DESCRIPTION OF THE TASK: In the data below, how many lines contain the string "sulfur"? Reply with the number only.

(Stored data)
+===+
{"formula": "Si2CN4", "sg": "Aea2, #41", "xc": "B3PW91", "computed largest energy gap near the Fermi level [eV]": 6.171, "computed energy of the lowest unoccupied state relative to the highest occupied state [eV]": 6.171}
{"formula": "Sc4Cu4Hf4AsS15", "sg": "Pm, #6", "xc": "HSE06", "computed largest energy gap near the Fermi level [eV]": 0.490, "computed energy of the lowest unoccupied state relative to the highest occupied state [eV]": 0.000}
{"formula": "Ag3Ga2AlSe6", "sg": "I-4, #82", "xc": "SCAN+rVV10", "computed largest energy gap near the Fermi level [eV]": 0.974, "computed energy of the lowest unoccupied state relative to the highest occupied state [eV]": 0.974}
{"formula": "Al2Si2O7", "sg": "P21/c", "case": "neutral Si-on-Al antisite, 44-atom cell", "xc": "r2SCANh", "computed largest energy gap near the Fermi level [eV]": 3.010, "computed energy of the lowest unoccupied state relative to the highest occupied state [eV]": 2.540, "cell spin magnetic moment [μ_B]": 1, "largest on-site spin moment [μ_B]": 0.189}
{"formula": "Sr3CaO4", "sg": "Pm-3m, #221", "case": "substitutional sulfur on the oxygen site (next to 6 Sr), 1 in 16", "xc": "DD-PBE0", "computed largest energy gap near the Fermi level [eV]": 5.555, "computed energy of the lowest unoccupied state relative to the highest occupied state [eV]": 5.555}
{"formula": "PbCdSn2Te4", "sg": "P-1, #2", "xc": "HSE06", "remark": "doubtful: the cell's symmetry or starting geometry may have kept it from a lower structure", "computed largest energy gap near the Fermi level [eV]": 0.322, "computed energy of the lowest unoccupied state relative to the highest occupied state [eV]": 0.322}
{"formula": "MgB4", "sg": "Pnma, #62", "case": "substitutional germanium on the boron site (5-fold site), 1 in 32", "xc": "r2SCAN+D3(BJ)-ATM", "computed largest energy gap near the Fermi level [eV]": 0.291, "computed energy of the lowest unoccupied state relative to the highest occupied state [eV]": 0.000}
{"formula": "Si11C", "sg": "Pmm2, #25", "xc": "HSE06", "computed largest energy gap near the Fermi level [eV]": 0.279, "computed energy of the lowest unoccupied state relative to the highest occupied state [eV]": 0.279}
{"formula": "CaGe2O5", "sg": "Pbam", "case": "Cr substituting for Ge (6-fold site), 1 in 8", "xc": "HSE06", "computed largest energy gap near the Fermi level [eV]": 2.578, "computed energy of the lowest unoccupied state relative to the highest occupied state [eV]": 2.578, "cell spin magnetic moment [μ_B]": 2, "largest on-site spin moment [μ_B]": 1.791}
{"formula": "BaPbZr2O6", "sg": "Cm, #8", "case": "substitutional nitrogen on the oxygen site (site 2 of 4), 1 in 24", "xc": "HSE06", "computed largest energy gap near the Fermi level [eV]": 2.314, "computed energy of the lowest unoccupied state relative to the highest occupied state [eV]": 1.843, "cell spin magnetic moment [μ_B]": 1, "largest on-site spin moment [μ_B]": 0.717}
{"formula": "rhombohedral Al4C3", "sg": "R-3m", "case": "Ag substituting for Al (site 1 of 2), 1 in 16", "measured": "undoped Al4C3 (R-3m): band gap = 2.3 eV (single crystal, optical absorption)", "xc": "r2SCANh", "remark": "doubtful", "computed largest energy gap near the Fermi level [eV]": 0.577, "cell spin magnetic moment [μ_B]": 0.500, "largest on-site spin moment [μ_B]": 0.085}
{"formula": "BaCeN2", "sg": "P6_3/mmc, #194", "case": "neutral copper interstitial, 32-atom cell", "xc": "HSE06", "computed largest energy gap near the Fermi level [eV]": 1.574, "computed energy of the lowest unoccupied state relative to the highest occupied state [eV]": 0.000}
{"formula": "K2TlGaF6", "sg": "R-3, #148", "xc": "B1WC", "computed largest energy gap near the Fermi level [eV]": 6.093, "computed energy of the lowest unoccupied state relative to the highest occupied state [eV]": 6.093}
{"formula": "scheelite-type BaMoO4", "sg": "I4_1/a, #88", "case": "substitutional cobalt on the molybdenum site, 1 in 4", "measured": "undoped BaMoO4 (scheelite, I41/a): optical gap = 4.47 eV (powder, ball-milled 30 min at 850 rpm, crystallite size 27 nm, UV-Vis absorption)", "xc": "WC", "remark": "doubtful", "computed largest energy gap near the Fermi level [eV]": 1.142}
{"formula": "Ra2ScSbO6", "sg": "Fm-3m, #225", "case": "substitutional hafnium on the scandium site, 1 in 4", "xc": "r2SCAN", "computed largest energy gap near the Fermi level [eV]": 3.367, "computed energy of the lowest unoccupied state relative to the highest occupied state [eV]": 0.000}
{"formula": "Mg5NiO6", "sg": "C2/m, #12", "xc": "DD-r2SCANH", "computed largest energy gap near the Fermi level [eV]": 7.064, "computed energy of the lowest unoccupied state relative to the highest occupied state [eV]": 7.064, "largest on-site spin moment [μ_B]": 1.748}
{"formula": "Ge3Si5", "sg": "P-4m2", "case": "Sn substituting for Si (next to 2 Ge and 2 Si), 1 in 20", "xc": "TASK", "computed largest energy gap near the Fermi level [eV]": 0.909, "computed energy of the lowest unoccupied state relative to the highest occupied state [eV]": 0.909}
{"formula": "antiperovskite Sr3GeO", "sg": "Pnma, #62", "case": "substitutional sulfur on the oxygen site, 1 in 8", "xc": "PBEsol0", "computed largest energy gap near the Fermi level [eV]": 1.760, "computed energy of the lowest unoccupied state relative to the highest occupied state [eV]": 1.760}
{"formula": "BaB2SnO6", "sg": "R-3, #148", "xc": "HSE06", "computed largest energy gap near the Fermi level [eV]": 5.711, "computed energy of the lowest unoccupied state relative to the highest occupied state [eV]": 5.711}
{"formula": "InAl4P4As", "sg": "R3m, #160", "case": "neutral antisite indium on the aluminum sublattice (site 2 of 4), 40-atom cell", "xc": "HISS", "computed largest energy gap near the Fermi level [eV]": 2.195, "computed energy of the lowest unoccupied state relative to the highest occupied state [eV]": 2.195}
{"formula": "hexagonal ZnSe", "measured": "band gap = 2.8 eV (wurtzite, 0 K, direct)", "xc": "DD-r2SCANH", "computed largest energy gap near the Fermi level [eV]": 2.890, "computed energy of the lowest unoccupied state relative to the highest occupied state [eV]": 2.890}
{"formula": "Ga2Ge2O7", "sg": "P2_1/c, #14", "xc": "DD-RSH-CAM", "computed largest energy gap near the Fermi level [eV]": 6.587, "computed energy of the lowest unoccupied state relative to the highest occupied state [eV]": 6.587}
{"formula": "ScIn2AlN4", "sg": "Amm2", "case": "Ti substituting for Sc, 1 in 4", "xc": "HSE06", "computed largest energy gap near the Fermi level [eV]": 2.224, "computed energy of the lowest unoccupied state relative to the highest occupied state [eV]": 0.000}
{"formula": "InHS", "sg": "P-1, #2", "case": "substitutional chlorine on the sulfur site, 1 in 8", "xc": "r2SCAN+D3(BJ)", "computed largest energy gap near the Fermi level [eV]": 1.484, "computed energy of the lowest unoccupied state relative to the highest occupied state [eV]": 0.000}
+===+
RESPONSE TO THIS EXERCISE: 3